When Protectionism Hurts
The most extreme example of protectionism was the Smoot-Hawley Act signed into law by President Hoover in 1930. This legislation raised tariffs on over 20,000 imported products to record-high levels. Not only did that make the goods more expensive for Americans, it invited retaliation from America's trading partners, who responded by implementing their own tariffs on American-made goods. While this example is extreme, protectionism on smaller scales hurts consumers. Protectionism distorts markets and results in higher prices. It creates inefficiencies in markets since it blocks more efficiently produced goods from entering the country. Without the pressure of foreign competition, quality may suffer. Consumers are hurt when higher prices limit their purchasing power.
Benefits of Protectionism
For all the problems caused by protectionism, some arguments in its favor are persuasive. For developing nations attempting to grow a fledgling economy, protecting so-called infant industries until they can compete in the global market is a legitimate concern. Protecting industries that are critical to the national economy or defense is a generally accepted practice. If foreign-made products do not meet domestic quality or safety standards, they can reasonably be prevented from entering the country. Protection in the form of anti-dumping barriers are an accepted way to combat predatory practices of other nations. While the United States remains firmly committed to free trade, there are and will always be exceptions to that policy.

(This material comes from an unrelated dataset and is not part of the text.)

ML-r2SCAN+rVV10 predicts that non-crystalline 42.2SnO2-20.5In2O3-37.3ZnO (mol%) (remark: a learned potential made the glass) has a mass per unit volume of 6.50 g/cm^3.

Besides economic considerations, moral and ethical concerns enter the debate about free trade versus protectionism. Not all countries have the same labor and environmental standards that prevail in the U.S. and other developed countries When foreign workers are exploited and the environment is degraded, the true costs of production are not included in the prices paid in importing countries. Improving standards in developing countries is a call shared by human rights advocates, environmentalists and protectionists alike. Raising foreign standards, it is argued, will not only improve the working conditions of workers in other countries but will also protect jobs in the U.S. and other developed countries by "leveling the playing field" between low- and high-wage countries.